WORK REQUEST — Beneath this instruction is a block of data; output from it exactly the lines that run from the one containing "Crystal; Symmetry; Case;" through the one containing "Zr7NbN8; Fm-3m; neutral", inclusive.

[Data extracted from a collection]

---+---

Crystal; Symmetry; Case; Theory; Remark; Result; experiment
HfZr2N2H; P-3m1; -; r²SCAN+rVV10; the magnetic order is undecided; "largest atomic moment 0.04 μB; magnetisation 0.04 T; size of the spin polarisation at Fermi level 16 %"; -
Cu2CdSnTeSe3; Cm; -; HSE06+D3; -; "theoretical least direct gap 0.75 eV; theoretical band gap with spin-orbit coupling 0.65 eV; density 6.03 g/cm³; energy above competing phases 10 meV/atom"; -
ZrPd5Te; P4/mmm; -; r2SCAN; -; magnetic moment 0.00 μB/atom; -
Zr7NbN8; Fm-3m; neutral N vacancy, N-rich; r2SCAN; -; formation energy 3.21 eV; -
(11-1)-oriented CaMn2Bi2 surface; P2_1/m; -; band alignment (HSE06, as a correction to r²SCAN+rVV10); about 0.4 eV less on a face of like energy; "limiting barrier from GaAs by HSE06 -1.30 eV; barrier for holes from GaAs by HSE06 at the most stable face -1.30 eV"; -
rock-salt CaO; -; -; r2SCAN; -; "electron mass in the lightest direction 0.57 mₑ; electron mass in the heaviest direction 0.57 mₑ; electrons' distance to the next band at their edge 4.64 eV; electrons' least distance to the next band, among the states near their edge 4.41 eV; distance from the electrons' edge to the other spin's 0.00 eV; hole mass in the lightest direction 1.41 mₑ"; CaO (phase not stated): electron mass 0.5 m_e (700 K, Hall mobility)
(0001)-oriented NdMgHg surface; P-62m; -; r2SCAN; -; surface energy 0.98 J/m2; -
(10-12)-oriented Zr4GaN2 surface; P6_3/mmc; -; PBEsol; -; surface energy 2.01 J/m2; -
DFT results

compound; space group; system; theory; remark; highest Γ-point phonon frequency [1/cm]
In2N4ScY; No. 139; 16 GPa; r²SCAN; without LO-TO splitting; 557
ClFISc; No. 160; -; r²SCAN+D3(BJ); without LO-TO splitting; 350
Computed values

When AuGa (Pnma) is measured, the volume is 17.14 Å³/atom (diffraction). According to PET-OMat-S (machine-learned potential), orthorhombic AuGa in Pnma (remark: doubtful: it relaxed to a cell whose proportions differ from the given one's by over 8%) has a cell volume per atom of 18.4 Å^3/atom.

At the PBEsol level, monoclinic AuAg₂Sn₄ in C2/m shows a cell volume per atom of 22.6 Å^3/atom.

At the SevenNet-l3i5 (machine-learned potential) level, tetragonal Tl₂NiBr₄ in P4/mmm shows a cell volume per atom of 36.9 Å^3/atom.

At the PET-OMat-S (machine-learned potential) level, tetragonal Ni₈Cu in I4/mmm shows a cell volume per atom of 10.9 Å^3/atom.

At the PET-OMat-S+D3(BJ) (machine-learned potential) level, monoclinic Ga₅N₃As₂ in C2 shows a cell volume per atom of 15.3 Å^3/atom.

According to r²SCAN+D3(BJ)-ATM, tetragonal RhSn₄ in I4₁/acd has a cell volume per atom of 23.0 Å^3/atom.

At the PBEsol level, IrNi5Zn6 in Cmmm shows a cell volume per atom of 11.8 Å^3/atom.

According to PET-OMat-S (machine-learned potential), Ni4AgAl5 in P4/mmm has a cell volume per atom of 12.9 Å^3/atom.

---+---

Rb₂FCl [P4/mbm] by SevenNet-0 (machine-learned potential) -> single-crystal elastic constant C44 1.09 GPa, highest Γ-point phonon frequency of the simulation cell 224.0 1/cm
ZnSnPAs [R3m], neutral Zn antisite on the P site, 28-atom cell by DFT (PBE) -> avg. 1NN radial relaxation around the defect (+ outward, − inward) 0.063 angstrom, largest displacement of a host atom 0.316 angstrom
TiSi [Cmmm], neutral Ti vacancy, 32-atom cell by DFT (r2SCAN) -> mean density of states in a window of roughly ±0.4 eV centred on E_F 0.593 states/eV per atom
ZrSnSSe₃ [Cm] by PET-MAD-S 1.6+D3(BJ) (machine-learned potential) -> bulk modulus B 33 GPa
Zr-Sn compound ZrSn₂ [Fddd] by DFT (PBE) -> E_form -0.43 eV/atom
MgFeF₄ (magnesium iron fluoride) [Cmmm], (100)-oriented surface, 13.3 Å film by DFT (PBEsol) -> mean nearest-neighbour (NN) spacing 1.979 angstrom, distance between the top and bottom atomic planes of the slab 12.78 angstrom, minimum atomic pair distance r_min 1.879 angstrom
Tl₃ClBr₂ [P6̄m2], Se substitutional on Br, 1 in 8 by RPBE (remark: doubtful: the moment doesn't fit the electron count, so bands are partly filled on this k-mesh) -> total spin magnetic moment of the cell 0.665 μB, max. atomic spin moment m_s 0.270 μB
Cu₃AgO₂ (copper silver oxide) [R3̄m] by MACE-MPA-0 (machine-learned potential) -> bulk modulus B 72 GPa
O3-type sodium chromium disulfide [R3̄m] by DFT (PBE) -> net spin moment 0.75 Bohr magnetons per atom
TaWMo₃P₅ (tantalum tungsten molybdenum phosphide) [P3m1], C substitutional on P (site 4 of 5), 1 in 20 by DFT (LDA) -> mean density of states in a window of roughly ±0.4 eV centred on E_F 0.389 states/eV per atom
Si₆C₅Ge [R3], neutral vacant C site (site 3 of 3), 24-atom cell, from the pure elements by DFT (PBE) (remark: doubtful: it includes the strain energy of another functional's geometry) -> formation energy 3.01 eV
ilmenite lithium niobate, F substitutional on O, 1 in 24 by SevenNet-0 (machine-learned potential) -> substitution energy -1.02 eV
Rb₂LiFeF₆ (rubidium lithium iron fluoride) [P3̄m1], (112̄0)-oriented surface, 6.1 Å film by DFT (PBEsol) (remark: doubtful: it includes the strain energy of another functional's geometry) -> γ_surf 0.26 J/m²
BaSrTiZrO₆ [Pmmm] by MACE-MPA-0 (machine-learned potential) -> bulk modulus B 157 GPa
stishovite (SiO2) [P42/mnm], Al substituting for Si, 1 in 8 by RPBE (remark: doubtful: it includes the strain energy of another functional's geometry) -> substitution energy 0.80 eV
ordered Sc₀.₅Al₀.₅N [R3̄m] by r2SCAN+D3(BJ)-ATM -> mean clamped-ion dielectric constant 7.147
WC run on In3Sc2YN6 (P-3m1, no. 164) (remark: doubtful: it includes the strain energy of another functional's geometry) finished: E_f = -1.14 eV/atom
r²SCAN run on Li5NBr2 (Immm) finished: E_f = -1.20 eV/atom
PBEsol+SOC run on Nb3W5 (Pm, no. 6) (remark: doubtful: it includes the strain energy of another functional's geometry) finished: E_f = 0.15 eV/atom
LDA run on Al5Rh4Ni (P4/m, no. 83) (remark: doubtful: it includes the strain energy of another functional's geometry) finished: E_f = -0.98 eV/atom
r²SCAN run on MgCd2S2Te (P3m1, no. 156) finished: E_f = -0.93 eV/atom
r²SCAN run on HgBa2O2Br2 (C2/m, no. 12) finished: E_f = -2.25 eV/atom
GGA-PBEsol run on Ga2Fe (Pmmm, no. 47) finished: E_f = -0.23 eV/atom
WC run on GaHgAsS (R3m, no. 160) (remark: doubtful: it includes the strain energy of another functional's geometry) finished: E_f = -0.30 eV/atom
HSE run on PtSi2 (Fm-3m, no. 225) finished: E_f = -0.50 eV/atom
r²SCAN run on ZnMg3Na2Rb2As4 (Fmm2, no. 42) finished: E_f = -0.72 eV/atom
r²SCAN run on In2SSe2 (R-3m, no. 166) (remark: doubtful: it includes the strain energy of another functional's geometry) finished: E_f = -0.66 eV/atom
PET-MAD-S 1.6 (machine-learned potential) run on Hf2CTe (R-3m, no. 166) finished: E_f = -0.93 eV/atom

---+---

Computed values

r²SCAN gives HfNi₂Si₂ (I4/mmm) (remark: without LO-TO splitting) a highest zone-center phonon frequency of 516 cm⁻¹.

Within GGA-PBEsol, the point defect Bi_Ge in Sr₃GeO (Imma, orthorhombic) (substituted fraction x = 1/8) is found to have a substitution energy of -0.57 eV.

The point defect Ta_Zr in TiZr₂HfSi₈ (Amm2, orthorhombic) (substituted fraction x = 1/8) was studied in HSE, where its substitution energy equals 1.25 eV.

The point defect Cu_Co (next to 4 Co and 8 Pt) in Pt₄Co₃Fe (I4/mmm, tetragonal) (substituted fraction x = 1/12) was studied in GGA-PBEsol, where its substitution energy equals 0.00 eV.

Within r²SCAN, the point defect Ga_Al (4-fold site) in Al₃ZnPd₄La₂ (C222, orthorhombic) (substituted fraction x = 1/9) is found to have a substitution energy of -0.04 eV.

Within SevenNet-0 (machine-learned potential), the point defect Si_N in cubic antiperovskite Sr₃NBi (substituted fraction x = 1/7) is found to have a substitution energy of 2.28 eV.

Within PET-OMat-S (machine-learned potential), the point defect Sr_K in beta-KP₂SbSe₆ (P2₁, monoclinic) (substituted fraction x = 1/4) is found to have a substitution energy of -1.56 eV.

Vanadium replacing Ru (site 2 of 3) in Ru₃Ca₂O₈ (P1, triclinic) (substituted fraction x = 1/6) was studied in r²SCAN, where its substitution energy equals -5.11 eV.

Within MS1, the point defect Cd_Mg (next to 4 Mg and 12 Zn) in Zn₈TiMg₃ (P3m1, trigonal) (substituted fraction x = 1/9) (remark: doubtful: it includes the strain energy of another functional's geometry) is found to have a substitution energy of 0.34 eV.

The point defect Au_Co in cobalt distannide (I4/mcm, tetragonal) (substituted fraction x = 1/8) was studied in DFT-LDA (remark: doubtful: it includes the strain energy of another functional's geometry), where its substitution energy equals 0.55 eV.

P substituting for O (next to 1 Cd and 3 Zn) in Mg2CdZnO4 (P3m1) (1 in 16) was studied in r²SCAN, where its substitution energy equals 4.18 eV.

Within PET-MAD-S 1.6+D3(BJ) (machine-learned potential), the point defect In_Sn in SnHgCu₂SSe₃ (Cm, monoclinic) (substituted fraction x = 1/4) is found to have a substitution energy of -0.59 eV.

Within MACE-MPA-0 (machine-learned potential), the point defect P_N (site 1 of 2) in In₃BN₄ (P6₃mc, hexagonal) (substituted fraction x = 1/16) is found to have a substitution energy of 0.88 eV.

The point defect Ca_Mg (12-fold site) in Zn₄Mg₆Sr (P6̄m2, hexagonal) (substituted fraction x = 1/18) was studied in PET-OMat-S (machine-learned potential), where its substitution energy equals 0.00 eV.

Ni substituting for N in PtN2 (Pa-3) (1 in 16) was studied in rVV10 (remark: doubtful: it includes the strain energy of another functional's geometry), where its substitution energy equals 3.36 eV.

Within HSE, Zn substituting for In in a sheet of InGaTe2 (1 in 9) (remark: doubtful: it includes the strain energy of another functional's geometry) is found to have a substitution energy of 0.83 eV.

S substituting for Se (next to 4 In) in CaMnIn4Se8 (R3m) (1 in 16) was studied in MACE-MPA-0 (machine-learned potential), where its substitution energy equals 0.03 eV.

---+---

SOLUTION FOR THIS TASK —
Crystal; Symmetry; Case; Theory; Remark; Result; experiment
HfZr2N2H; P-3m1; -; r²SCAN+rVV10; the magnetic order is undecided; "largest atomic moment 0.04 μB; magnetisation 0.04 T; size of the spin polarisation at Fermi level 16 %"; -
Cu2CdSnTeSe3; Cm; -; HSE06+D3; -; "theoretical least direct gap 0.75 eV; theoretical band gap with spin-orbit coupling 0.65 eV; density 6.03 g/cm³; energy above competing phases 10 meV/atom"; -
ZrPd5Te; P4/mmm; -; r2SCAN; -; magnetic moment 0.00 μB/atom; -
Zr7NbN8; Fm-3m; neutral N vacancy, N-rich; r2SCAN; -; formation energy 3.21 eV; -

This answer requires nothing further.